■ QUESTIONS TO ANSWER:
[A] Answer these from the post about the ship BRITTANY:
(i) Under what yard number was the ship built?
(ii) Where was the ship mostly laid up during the winter season?
(iii) How many trips a week was the ship making between Jersey and St Malo in August 1939?
[B] List every full date (day, month and year) from 1932 and 1933 given in the post about the ship BRITTANY, along with what happened on each.

Post by aukepalmhof » Fri May 25, 2012 9:38 pm

Built as a passenger vessel under yard No 1261 by William Denny & Bross, Dumbarton, Scotland for the Southern Railways Co., London.
21 October 1932 ordered, she was replacement for the VERA.
23 December 1932 keel laid down.
12 April 1933 launched as the BRITTANY.
Tonnage 1,445 grt, 554 net, 325 dwt. Dim. 79.25 x 11.92 x 4.27m. (draught).
Powered by four steam turbines manufactured by Denny & Bross, 2,800 shp. twin screws, speed 16.5 knots.
Passenger accommodation for 850 passengers, first class 500. Sleeping berths for 62 passengers.
Could carry 40 cars and 2 trucks.
09 June 1933 delivered to owners.

18 June 1933 she arrived for the first time in Jersey, her route was primarily to and from St Malo but also used for excursions to most of the other Channel Islands, Granville and Cherbourg. For the following few years the railway shipping companies enjoyed a prosperous time as travelling to and from France became the fashionable thing to do.
Tourism was beginning to show signs of the success it would become in the future. The railway shipping companies then saw the onslaught of air travel as a potential problem to their popularity, so many of then sought to join forces with an airline company to minimize their loss and move with the times.
During the winter season was she mostly laid up in Boulogne.

In August 1939 she was making four trips a week between Jersey and St Malo and although war had been declared she continued running until the end of December.
Following a short stunt in the service between Folkestone and Boulogne she took part in the evacuation of the Allied troops from France.
29 May 1940 sailed for the first time in “Operation Cycle” to evacuate troops from Dunkirk. From 15 till 25 June took part in “Operation Aerial” the evacuation from troops and people from the French and British Channel Islands to England.

■ RECORDED DATA:

Simulation summary

## the gas-phase dissociative ionization e⁻ + FeMe → Fe + CH3⁺ + 2 e⁻
r2SCAN-D4//ωB97X-D3(BJ) results
remark: not checked against measurements
reaction threshold energy from thermochemistry at 0 K: 12.26 eV

## gas-phase dissociative electron attachment e⁻ + Si(OH)(OtBu)2 → Si(OH)(OtBu) + OtBu⁻
ωB97M-V//ωB97X-D3(BJ) results
remark: not checked against measurements
reaction threshold energy from thermochemistry at 0 K: 0.99 eV

## dissociative electron attachment to gas-phase BCl2(O2CH) producing BCl2⁻ and O2CH
r2SCAN-D4//ωB97X-D3(BJ) results
remark: not checked against measurements
reaction threshold energy from thermochemistry at 0 K: 4.01 eV

## the gas-phase dissociative ionization e⁻ + WOF2 → WOF + F⁺ + 2 e⁻
B2GP-PLYP-D3(BJ)//ωB97X-D3(BJ) results
remark: not checked against measurements
reaction threshold energy from thermochemistry at 0 K: 23.57 eV

## gas-phase dissociative attachment (e + Sb(SH)3 → SH⁻ + Sb(SH)2)
B2GP-PLYP-D3(BJ)//ωB97X-D3(BJ) results
remark: not checked against measurements
reaction threshold energy from thermochemistry at 0 K: 0.34 eV

## gas-phase dissociative attachment (e + RhO(OH) → OH⁻ + RhO)
PBE0-D3(BJ)//ωB97X-D3(BJ) results
remark: not checked against measurements
reaction threshold energy from thermochemistry at 0 K: 1.46 eV

## gas-phase dissociative electron attachment e⁻ + SiMeEt → SiEt⁻ + CH3
B2GP-PLYP-D3(BJ)//ωB97X-D3(BJ) results
remark: not checked against measurements
reaction threshold energy from thermochemistry at 0 K: 2.26 eV

## gas-phase ion-pair formation e⁻ + SiCp → Si⁺ + Cp⁻ + e⁻
CCSD(T)//ωB97X-D3(BJ) results
remark: not checked against measurements
reaction threshold energy from thermochemistry at 0 K: 9.30 eV

## gas-phase electron-impact dissociative ionization SiOClBr + e⁻ → Cl⁺ + SiOBr + 2e⁻
B2GP-PLYP-D3(BJ)//ωB97X-D3(BJ) results
remark: not checked against measurements
reaction threshold energy from thermochemistry at 0 K: 17.07 eV

## gas-phase dissociative ionization e⁻ + InH2(NHMe) → InH2 + NHMe⁺ (rearranged) + 2 e⁻
CCSD(T)//ωB97X-D3(BJ) results
remark: not checked against measurements
reaction threshold energy from thermochemistry at 0 K: 8.99 eV

## the gas-phase dissociative ionization e⁻ + BF3(thf) → BF2(thf)⁺ + F + 2 e⁻, thf: tetrahydrofuran
B2GP-PLYP-D3(BJ)//ωB97X-D3(BJ) results
remark: not checked against measurements
reaction threshold energy from thermochemistry at 0 K: 11.92 eV

## gas-phase DEA reaction IrHCl2 + e⁻ → IrHCl + Cl⁻
ωB97M-V//ωB97X-D3(BJ) results
remark: not checked against measurements
reaction threshold energy from thermochemistry at 0 K: 0.12 eV

## dissociative electron attachment to gas-phase Sc(OH)2 producing Sc(OH)⁻ and OH
B2GP-PLYP-D3(BJ)//ωB97X-D3(BJ) results
remark: not checked against measurements
reaction threshold energy from thermochemistry at 0 K: 4.79 eV

## the gas-phase dissociative electron attachment e⁻ + InHFCl → InHCl⁻ + F
r2SCAN-D4//ωB97X-D3(BJ) results
remark: not checked against measurements
reaction threshold energy from thermochemistry at 0 K: 2.65 eV

## gas-phase dissociative ionization e⁻ + IrCp(CO)(CNMe) → IrCp(CNMe) + CO⁺ + 2 e⁻, CNMe: methyl isocyanide
r2SCAN-D4//ωB97X-D3(BJ) results
remark: not checked against measurements; a ground state's spin is unsure
reaction threshold energy from thermochemistry at 0 K: 17.00 eV

## gas-phase dissociative electron attachment e⁻ + SiCl2(SMe2) → SiCl(SMe2) + Cl⁻
ωB97M-V//ωB97X-D3(BJ) results
remark: not checked against measurements
reaction threshold energy from thermochemistry at 0 K: 0.80 eV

{"formula": "bare Ru(0001) versus methylated amorphous SiO2 (a model of SiOCH), with 2.8 Si-CH3 and 1.4 OH per nm²", "case": "initial uptake of bis(ethylcyclopentadienyl)ruthenium after the inhibitor trimethylamine (100 Pa; a full layer wherever it stays), precursor at 10 Pa", "xc": "transition-state theory on r²SCAN+rVV10 (no better than guessing on published processes)", "remark": "this method missed its lab check on sticking probabilities; first steps on ideal surfaces, not a film's selectivity; one patch of a glass that a learned potential made; the slab may have a lower form; this approach missed its lab check on selectivity; uptake on Ru(0001) is rough; uptake on SiOCH may be too high", "log10[uptake rate on Ru(0001) / uptake rate on SiOCH] at 250 °C": 11.2, "log10[uptake rate on Ru(0001) / uptake rate on SiOCH] at 350 °C": 8.5}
DFT results

At the r2SCAN+rVV10 level, the etch step (*N)2(*NH)Zr(NH2) + HCl(g) → (*N)2(*NH)ZrCl + NH3(g) (HCl replacing NH2; Zr in place of the reacting Si atom; the site also has a dative bond to *NH) on β-Si3N4(0001) with 6.0 × 10¹⁴ NH2/cm² and 6.0 × 10¹⁴ NH/cm² (simulation cell of 1.50 nm²) (remark: the saddle covers only a later part of the step; the saddle may be that of another motion) shows a zero-point correction to the activation barrier (from the start of the path) of -0.05 eV and a zero-point vibrational energy (ZPVE) contribution to the transition state energy relative to isolated reactants of 0.19 eV.
According to r2SCAN+rVV10, the etch step *AuBr + *Br → AuBr2(g) (the Au is an adatom, and takes Br from the terrace) on Au(111) with 3.4×10¹⁴ Br/cm² on its terrace (surface area of 1.16 nm² per cell) has a change in zero-point energy from initial state to transition state of 0.00 eV.
According to r2SCAN+rVV10, the etch step (*O)SiF3 + H(g) → *OH + SiF3(g) (H• breaking the last Si-O back bond, from the O side; once the site has reacted with 2 HF) on F-terminated α-cristobalite SiO2(101) (4.9 F nm⁻²) (simulation cell of 1.63 nm²) has a ZPE correction to Ea (adsorbed state → TS) of 0.06 eV, a zero-point vibrational energy (ZPVE) contribution to the transition state energy relative to isolated reactants of 0.08 eV, a zero-point energy term in the adsorption energy of the pre-reaction complex of 0.03 eV and a ZPE correction to the reaction energy (separated reactants → separated products) of 0.22 eV.
According to r2SCAN+rVV10, the reaction SiH4(g) → SiH3* + H* (dissociative adsorption) at the two atoms of one dimer (bare Si and bare Si) on clean Si(001)-2×1 with one Sn atom just underneath the site (A = 2.36 nm² per surface cell) has a zero-point vibrational energy (ZPVE) correction to the barrier height, measured from the adsorbed state of -0.02 eV, a zero-point vibrational energy (ZPVE) correction to the TS energy, relative to the separated reactants of 0.02 eV, a ZPE shift of the initial-state adsorption energy (before reaction) of 0.04 eV and a ΔE_ZPE of the product state, referenced to the separated reactants of 0.06 eV.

- NiLuO₃ in No. 74: r2SCAN+U average QTAIM atomic volume of Lu 11.8 Å^3, average QTAIM atomic volume of Ni 7.2 Å^3, average QTAIM atomic volume of O 11.0 Å^3
- In₃PtSr in No. 107: r²SCAN average QTAIM atomic volume of Sr 20.7 Å^3, average QTAIM atomic volume of Pt 30.0 Å^3, average QTAIM atomic volume of In 25.9 Å^3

1. tetragonal TiAg (space group P4/mmm): r2SCAN-L volume 17.0 Å³/atom; vs measured: volume = 17.17 Å³/atom (diffraction)
2. monoclinic Sc3CoRh2Pt6 (space group C2/m): PET-OMat-S (machine-learned potential) volume 15.6 Å³/atom
3. orthorhombic Al8P5Bi3 (space group Amm2): PET-OMat-S (machine-learned potential) volume 24.9 Å³/atom
4. Au2AgSb (space group P4/mmm): PET-MAD-S 1.6 (machine-learned potential) volume 19.8 Å³/atom
5. triclinic C16H12N2O8PtS4 (space group P-1), at 6 GPa: HSE06+D3(BJ) (remark: doubtful: the cell isn't fully relaxed) volume 9.2 Å³/atom; vs measured: C16H12N2O8PtS4 (P-1) at ambient pressure: volume = 11.49 Å³/atom (173 K, diffraction)
6. NiCuAl2 (space group P4/mmm), -1% biaxial strain in the (001) plane: PET-OMAD-S (machine-learned potential) volume 12.2 Å³/atom
7. rhombohedral In2S2Se (space group R-3m): r2SCAN+D4 volume 23.5 Å³/atom
8. monoclinic As6S2Te7 (space group C2/m): r2SCAN+D3(BJ) volume 26.6 Å³/atom
9. alpha-trizinc diphosphide (space group P4_2/nmc), at 5 GPa: r²SCAN volume 17.2 Å³/atom; vs measured: Zn3P2 (P42/nmc) at ambient pressure: volume = 18.59 Å³/atom (diffraction)
10. monoclinic PtPd2NiGe4 (space group Pm): GGA-PBEsol volume 15.3 Å³/atom
11. orthorhombic PtNi4 (space group Immm): MACE-MPA-0 (machine-learned potential) volume 12.0 Å³/atom
12. cubic Rn (space group Im-3m), at 1.5 GPa: rVV10 volume 51.7 Å³/atom
13. orthorhombic CoCu4Al7 (space group Cmm2), at 16 GPa: GGA-PBEsol volume 12.4 Å³/atom
14. trigonal Ru5Pt2Si2Ge2 (space group P3m1), at 10 GPa: GGA-PBEsol volume 13.9 Å³/atom
15. triclinic C17H10FN3O2 (space group P-1), at 1.5 GPa: rVV10 volume 8.9 Å³/atom; vs measured: C17H10FN3O2 (P-1) at ambient pressure: volume = 10.26 Å³/atom (293 K, diffraction)
16. tetragonal Co2Ni2GeSi (space group P4mm): HISS (remark: doubtful) volume 12.3 Å³/atom
17. tetragonal LuOBiS2 (space group P4/nmm): r2SCAN+D3(BJ) volume 20.7 Å³/atom
18. tetragonal HfSiS (space group P4/nmm): PET-MAD-S 1.6 (machine-learned potential) volume 16.6 Å³/atom; vs measured: volume = 16.52 Å³/atom (diffraction)
19. tetragonal Co3Pd2Si5 (space group P4/mmm): GGA-PBEsol volume 11.7 Å³/atom
20. trigonal CaSn2S3 (space group P-3m1), at 3 GPa: GGA-PBEsol volume 22.6 Å³/atom
21. CuBiTe3 (space group Cmc21): MACE-MPA-0 (machine-learned potential) volume 32.9 Å³/atom
22. vysotskite (palladium monosulfide), ε_[100] = +2.4%, uniaxial: SevenNet-l3i5 (machine-learned potential) volume 17.9 Å³/atom; vs measured: unstrained PdS (P42/m): volume = 17.07 Å³/atom (diffraction)
23. triclinic Al4Te4BrClI2 (space group P1): vdW-DF2 volume 38.8 Å³/atom
24. trigonal Hf5NbC3 (space group P31m): optB86b-vdW volume 15.8 Å³/atom
25. Sr2CuTeO6 (space group I4/m): MACE-MPA-0 (machine-learned potential) volume 13.1 Å³/atom; vs measured: volume = 12.49 Å³/atom (diffraction)
26. hexagonal Ti6IrGa2 (space group P-62m): HSE volume 16.3 Å³/atom
27. Cd2SnO3 (space group P-3m1): r²SCAN volume 14.2 Å³/atom
28. rhombohedral MgCd3S2Se2 (space group R3m), biaxially strained by +1% in the (0001) plane: PET-MAD-S 1.6 (machine-learned potential) volume 21.2 Å³/atom
29. orthorhombic Pd5Ag2Cu2Sn3 (space group Imm2), ε_[001] = +2.4%, uniaxial: r²SCAN volume 16.4 Å³/atom
30. tetragonal LaNi2S4 (space group I4_1/a), magnetic moments reversed on every other (001) plane: HSE (remark: doubtful) volume 19.7 Å³/atom
31. trigonal Ta2TiSiC4 (space group P3m1), ordering with P3m1 symmetry, 40% of pairs unlike: r²SCAN volume 12.9 Å³/atom
32. Sc4RhCo2Ag (space group R-3m): r²SCAN (remark: doubtful: a missing or small moment may come from starting with too little spin, or none) volume 16.6 Å³/atom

First-principles data

Formula, Symmetry, Functional, Optical absorption per unit volume of a small spherical particle in water between 400 and 700 nm [μm²/μm³], Optical absorption per unit volume of a small spherical particle in water between 700 and 1350 nm [μm²/μm³]
Mg2Au2Ga3, C2/m, r²SCAN, 12, 3.5
LiYCu2P2, "P-3m1, #164", r²SCAN, 12, 3.3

Task: estimate the r2SCAN meta-GGA result for the (001) surface plane of Nb2Se (C2/m).
Answer: adsorption energy of whole H2O in r2SCAN -0.64 eV

Task: estimate the r2SCAN meta-GGA result for the (100) surface plane of B1 NdTe.
Answer: adsorption energy of whole H2O in r2SCAN -0.70 eV

Q: What does r2SCAN meta-GGA give for the (10-10) surface of LaMg3Sb3 (P63/mmc)?
A: The adsorption energy of whole H2O in r2SCAN is -1.19 eV.

Q: What does r2SCAN meta-GGA give for the (112) surface of Ti2Ni3Rh3 (Pmmm)?
A: The adsorption energy of whole H2O in r2SCAN is -0.84 eV.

C14H24Pb2 (#12) was studied in TASK, where its theoretical energy gap equals 5.16 eV.

silver indium selenide (#166) (+2% [11-20] uniaxial strain, lateral dimensions fixed) was studied in GGA-PBEsol, where its density of states N(E) averaged over approximately EF ± 0.2 eV equals 0.373 states/eV per atom, its Fermi-surface average of vF equals 4.626 10⁵ m/s, its energy relative to the unstrained structure equals 2.566 meV/atom and its uniaxial stress (tension positive) equals 2.119 GPa.

Within PET-OMat-S (machine-learned potential), Y2Pt10Zn3Ga (Amm2) is found to have a Hill shear modulus of 65.25 GPa, an isotropic Young's modulus in the Voigt–Reuss–Hill (VRH) scheme of 173.7 GPa, a polycrystalline Poisson's ratio ν (Hill average) of 0.331, a longitudinal sound velocity vl (polycrystalline) of 4.095 km/s, an aggregate shear-wave velocity VS of 2.059 km/s and a ΘD (elastic) of 272.0 K.

H8Ni3P2O12 (P21/c) was studied in HSE, where its maximum site-projected spin moment equals 1.773 μB.

Within r2SCAN-L, strontium metaborate (#66) (at the lattice parameters of CaB2O4) is found to have a harmonic average of the effective mass of holes over crystal directions of 1.449 m_0 and a median photon energy of the optical transitions of 14.13 eV.

Within MACE-MPA-0 (machine-learned potential), Mg5Ir6Al (#71) is found to have a mean atomic volume of 15.0 A^3/atom.

Within HSE, Mn2NiSn (P4/mmm) is found to have a formation energy per atom of -0.15 eV atom⁻¹.

Within GGA-PBEsol, Ba2In7Sn (#115) (-1% [110] uniaxial strain) is found to have an energy relative to the unstrained structure of 0.477 meV/atom and a uniaxial stress (tension positive) of -0.501 GPa.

■ COMPLETED EXERCISE:
[A]
(i) 1261
(ii) Boulogne
(iii) Four

[B]
- 21 October 1932: the ship was ordered
- 23 December 1932: the keel was laid down
- 12 April 1933: the ship was launched as the BRITTANY
- 09 June 1933: the ship was delivered to the owners
- 18 June 1933: the ship arrived in Jersey for the first time